Your objective => All that should come back is the lines of the data below from the one containing "hole mass (harmonic mean over directions): 1.807" to the one containing "Formula; Space group; System;", inclusive, exactly as they stand.

Input material =>
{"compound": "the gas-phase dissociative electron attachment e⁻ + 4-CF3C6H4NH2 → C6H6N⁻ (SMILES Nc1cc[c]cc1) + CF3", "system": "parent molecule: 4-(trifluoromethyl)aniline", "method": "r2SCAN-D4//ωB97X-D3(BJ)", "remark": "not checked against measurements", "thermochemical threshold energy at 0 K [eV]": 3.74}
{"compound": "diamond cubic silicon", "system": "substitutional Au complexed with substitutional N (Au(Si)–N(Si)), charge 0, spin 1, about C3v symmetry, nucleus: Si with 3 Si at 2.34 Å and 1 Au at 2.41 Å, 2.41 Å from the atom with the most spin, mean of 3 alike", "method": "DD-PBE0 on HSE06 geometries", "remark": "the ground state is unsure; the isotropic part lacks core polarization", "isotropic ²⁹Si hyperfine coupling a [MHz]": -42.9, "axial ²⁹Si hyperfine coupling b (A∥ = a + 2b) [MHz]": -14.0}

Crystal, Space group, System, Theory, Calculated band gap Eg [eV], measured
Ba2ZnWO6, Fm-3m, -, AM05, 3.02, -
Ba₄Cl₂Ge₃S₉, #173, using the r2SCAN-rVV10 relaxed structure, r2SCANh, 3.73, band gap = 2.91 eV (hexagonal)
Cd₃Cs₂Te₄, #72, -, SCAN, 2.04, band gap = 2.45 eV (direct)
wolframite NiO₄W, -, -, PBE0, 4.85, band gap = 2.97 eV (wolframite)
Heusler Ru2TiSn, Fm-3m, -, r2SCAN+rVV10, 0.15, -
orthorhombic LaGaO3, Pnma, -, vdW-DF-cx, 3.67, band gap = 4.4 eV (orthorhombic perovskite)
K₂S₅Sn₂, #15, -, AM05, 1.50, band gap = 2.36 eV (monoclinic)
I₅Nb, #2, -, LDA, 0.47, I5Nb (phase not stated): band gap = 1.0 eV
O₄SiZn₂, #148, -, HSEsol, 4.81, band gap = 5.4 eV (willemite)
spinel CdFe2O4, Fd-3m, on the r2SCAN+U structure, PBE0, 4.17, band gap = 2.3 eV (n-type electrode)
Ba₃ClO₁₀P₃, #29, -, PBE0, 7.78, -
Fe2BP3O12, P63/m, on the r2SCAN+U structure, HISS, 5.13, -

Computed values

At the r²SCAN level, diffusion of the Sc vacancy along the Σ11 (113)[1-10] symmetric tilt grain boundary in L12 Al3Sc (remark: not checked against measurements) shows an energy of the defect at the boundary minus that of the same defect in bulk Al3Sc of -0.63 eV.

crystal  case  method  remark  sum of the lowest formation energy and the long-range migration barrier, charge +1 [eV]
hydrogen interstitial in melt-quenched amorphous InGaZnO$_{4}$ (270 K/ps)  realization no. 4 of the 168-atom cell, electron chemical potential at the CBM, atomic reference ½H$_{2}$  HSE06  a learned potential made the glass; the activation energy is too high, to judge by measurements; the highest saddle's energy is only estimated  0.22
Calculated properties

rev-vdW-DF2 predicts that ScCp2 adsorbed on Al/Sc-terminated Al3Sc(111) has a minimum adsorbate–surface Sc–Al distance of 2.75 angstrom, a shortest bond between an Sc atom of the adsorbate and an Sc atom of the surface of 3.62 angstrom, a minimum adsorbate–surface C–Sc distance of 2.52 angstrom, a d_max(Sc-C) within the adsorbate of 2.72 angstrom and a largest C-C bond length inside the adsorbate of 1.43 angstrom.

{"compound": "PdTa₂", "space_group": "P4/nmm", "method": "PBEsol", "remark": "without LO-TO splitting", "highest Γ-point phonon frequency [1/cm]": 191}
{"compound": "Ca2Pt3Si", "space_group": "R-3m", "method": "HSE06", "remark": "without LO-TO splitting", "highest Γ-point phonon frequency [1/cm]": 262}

==

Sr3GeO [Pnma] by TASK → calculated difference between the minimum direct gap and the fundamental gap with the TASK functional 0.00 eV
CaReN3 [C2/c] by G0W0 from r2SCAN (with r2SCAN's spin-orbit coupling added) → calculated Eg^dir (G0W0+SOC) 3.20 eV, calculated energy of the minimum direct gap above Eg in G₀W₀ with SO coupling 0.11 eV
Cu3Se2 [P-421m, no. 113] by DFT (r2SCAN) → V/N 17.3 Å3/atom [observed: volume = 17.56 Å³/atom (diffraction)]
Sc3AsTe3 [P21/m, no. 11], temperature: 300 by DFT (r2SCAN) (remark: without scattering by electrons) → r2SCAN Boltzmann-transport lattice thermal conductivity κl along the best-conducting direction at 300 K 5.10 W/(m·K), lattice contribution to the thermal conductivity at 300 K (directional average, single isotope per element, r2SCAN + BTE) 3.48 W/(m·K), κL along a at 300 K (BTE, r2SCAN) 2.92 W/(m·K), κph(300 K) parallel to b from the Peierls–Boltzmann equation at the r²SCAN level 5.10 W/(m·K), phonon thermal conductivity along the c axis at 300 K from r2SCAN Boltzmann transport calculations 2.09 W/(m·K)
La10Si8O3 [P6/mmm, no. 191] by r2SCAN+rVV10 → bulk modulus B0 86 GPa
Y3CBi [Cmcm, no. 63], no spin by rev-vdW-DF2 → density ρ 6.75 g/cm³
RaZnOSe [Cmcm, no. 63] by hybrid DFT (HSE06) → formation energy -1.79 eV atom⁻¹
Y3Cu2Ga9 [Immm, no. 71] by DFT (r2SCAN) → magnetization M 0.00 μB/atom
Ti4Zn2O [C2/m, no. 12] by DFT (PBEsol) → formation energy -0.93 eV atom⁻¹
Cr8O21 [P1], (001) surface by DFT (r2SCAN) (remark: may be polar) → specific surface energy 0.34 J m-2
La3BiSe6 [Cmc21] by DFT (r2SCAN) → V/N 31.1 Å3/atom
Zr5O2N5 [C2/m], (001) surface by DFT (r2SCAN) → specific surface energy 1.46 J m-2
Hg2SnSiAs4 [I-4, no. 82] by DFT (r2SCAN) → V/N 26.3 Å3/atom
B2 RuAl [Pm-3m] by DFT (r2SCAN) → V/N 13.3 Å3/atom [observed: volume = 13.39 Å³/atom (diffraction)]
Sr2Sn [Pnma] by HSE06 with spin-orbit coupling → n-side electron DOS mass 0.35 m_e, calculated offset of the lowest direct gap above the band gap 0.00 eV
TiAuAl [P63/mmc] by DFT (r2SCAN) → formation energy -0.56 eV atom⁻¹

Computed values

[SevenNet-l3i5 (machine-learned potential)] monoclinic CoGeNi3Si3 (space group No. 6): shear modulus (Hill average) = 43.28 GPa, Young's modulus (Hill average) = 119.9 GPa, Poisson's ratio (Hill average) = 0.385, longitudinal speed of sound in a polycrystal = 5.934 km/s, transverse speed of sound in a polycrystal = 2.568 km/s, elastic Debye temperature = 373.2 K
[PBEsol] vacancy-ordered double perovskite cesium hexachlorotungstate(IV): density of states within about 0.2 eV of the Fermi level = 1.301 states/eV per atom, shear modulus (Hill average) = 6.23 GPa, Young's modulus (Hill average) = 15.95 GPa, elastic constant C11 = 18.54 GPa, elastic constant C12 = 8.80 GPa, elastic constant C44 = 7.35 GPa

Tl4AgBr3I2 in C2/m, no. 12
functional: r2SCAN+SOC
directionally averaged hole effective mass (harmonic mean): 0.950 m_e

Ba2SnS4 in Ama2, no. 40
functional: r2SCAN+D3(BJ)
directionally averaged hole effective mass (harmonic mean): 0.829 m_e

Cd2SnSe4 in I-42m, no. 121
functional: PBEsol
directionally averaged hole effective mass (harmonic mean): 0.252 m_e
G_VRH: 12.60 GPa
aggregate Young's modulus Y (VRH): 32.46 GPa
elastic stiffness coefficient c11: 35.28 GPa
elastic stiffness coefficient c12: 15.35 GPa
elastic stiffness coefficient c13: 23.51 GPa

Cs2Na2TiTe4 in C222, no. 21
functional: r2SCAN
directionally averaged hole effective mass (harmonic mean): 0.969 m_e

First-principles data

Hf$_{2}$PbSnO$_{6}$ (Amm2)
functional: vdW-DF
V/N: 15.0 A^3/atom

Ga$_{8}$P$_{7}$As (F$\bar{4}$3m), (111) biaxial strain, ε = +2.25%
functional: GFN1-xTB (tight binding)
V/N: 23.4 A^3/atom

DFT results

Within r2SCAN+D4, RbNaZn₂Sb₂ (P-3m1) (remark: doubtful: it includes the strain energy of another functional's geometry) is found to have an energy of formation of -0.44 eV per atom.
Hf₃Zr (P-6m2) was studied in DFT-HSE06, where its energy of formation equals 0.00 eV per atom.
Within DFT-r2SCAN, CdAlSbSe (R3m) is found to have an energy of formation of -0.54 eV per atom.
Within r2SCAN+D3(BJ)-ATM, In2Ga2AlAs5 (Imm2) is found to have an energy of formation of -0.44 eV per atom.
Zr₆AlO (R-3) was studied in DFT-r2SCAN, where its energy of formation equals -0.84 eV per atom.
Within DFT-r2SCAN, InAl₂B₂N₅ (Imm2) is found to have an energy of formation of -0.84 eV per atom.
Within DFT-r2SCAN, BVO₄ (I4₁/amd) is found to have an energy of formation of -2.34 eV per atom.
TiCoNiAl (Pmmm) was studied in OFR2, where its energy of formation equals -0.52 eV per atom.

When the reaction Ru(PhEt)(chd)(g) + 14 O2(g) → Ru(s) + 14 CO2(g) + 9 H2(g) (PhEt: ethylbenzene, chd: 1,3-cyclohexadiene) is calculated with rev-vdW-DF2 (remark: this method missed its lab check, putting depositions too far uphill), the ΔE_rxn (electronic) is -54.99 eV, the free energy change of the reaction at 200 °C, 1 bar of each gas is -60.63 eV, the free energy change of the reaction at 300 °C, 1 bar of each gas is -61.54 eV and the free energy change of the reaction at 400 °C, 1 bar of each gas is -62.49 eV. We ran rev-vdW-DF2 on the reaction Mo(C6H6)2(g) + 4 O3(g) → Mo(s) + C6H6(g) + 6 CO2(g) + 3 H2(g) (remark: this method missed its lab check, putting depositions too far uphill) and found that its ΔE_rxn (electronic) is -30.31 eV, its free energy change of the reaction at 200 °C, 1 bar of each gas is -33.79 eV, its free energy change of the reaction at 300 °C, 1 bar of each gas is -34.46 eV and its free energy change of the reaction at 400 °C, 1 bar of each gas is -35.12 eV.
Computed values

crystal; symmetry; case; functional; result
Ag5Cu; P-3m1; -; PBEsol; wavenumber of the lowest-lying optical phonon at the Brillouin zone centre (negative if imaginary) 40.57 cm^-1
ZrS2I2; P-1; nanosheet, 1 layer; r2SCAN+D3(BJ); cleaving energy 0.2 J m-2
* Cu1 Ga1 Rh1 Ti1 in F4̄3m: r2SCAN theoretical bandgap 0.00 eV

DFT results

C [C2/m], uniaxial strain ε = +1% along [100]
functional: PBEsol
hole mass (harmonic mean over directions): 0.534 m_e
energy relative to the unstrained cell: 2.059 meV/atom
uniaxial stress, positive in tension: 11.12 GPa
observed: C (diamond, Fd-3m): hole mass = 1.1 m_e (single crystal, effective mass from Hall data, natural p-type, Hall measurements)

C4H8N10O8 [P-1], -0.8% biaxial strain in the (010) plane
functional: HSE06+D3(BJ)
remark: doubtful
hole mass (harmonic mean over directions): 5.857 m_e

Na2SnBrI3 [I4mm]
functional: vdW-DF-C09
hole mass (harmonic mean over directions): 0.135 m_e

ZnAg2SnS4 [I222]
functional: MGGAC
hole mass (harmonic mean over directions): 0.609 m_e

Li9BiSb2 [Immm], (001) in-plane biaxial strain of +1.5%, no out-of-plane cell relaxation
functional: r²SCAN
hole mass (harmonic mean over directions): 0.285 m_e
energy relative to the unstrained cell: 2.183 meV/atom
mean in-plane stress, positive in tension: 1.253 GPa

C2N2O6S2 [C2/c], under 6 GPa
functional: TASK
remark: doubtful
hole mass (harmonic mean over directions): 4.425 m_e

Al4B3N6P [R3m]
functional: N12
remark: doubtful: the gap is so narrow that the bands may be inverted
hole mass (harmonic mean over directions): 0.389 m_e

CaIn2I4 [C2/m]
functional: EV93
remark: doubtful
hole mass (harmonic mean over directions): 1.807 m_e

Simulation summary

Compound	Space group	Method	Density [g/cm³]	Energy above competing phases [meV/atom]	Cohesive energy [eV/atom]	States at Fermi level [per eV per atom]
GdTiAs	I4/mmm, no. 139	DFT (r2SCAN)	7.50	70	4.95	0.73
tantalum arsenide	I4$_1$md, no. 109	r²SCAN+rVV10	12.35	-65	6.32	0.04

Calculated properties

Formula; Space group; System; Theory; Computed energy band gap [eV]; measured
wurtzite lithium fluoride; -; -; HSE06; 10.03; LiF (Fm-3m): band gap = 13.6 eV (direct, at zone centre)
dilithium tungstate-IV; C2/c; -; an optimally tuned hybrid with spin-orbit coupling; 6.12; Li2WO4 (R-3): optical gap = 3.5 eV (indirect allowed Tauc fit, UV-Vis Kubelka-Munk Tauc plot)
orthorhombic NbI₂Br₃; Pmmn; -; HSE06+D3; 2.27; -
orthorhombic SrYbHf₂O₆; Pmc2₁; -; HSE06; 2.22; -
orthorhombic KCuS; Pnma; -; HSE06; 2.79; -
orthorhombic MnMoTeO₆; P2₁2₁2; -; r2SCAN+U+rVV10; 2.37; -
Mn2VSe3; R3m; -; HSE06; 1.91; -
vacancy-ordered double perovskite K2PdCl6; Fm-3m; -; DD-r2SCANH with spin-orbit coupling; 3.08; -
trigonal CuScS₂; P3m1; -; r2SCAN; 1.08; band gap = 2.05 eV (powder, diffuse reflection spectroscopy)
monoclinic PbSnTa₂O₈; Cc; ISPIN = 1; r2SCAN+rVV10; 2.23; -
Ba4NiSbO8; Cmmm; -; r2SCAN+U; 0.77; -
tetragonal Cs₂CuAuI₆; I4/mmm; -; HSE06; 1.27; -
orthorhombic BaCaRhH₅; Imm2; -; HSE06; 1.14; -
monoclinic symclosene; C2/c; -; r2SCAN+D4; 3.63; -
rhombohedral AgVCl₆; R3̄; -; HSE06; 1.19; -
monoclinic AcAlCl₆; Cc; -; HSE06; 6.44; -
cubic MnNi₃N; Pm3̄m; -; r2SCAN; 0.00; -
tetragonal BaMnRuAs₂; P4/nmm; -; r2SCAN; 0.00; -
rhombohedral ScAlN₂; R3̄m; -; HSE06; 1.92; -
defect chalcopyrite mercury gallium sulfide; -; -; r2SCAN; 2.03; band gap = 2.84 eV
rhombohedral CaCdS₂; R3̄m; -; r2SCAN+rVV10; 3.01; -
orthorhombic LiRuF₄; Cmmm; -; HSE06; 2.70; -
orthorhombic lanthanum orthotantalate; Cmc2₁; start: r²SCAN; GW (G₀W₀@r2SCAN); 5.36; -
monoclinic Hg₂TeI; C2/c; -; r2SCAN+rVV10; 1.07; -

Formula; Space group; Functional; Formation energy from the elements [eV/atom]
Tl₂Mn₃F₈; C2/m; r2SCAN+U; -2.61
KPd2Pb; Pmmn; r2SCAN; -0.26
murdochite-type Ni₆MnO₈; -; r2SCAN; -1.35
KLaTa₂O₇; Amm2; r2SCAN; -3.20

Exercise answer =>
hole mass (harmonic mean over directions): 1.807 m_e

Simulation summary

Compound	Space group	Method	Density [g/cm³]	Energy above competing phases [meV/atom]	Cohesive energy [eV/atom]	States at Fermi level [per eV per atom]
GdTiAs	I4/mmm, no. 139	DFT (r2SCAN)	7.50	70	4.95	0.73
tantalum arsenide	I4$_1$md, no. 109	r²SCAN+rVV10	12.35	-65	6.32	0.04

Calculated properties

Formula; Space group; System; Theory; Computed energy band gap [eV]; measured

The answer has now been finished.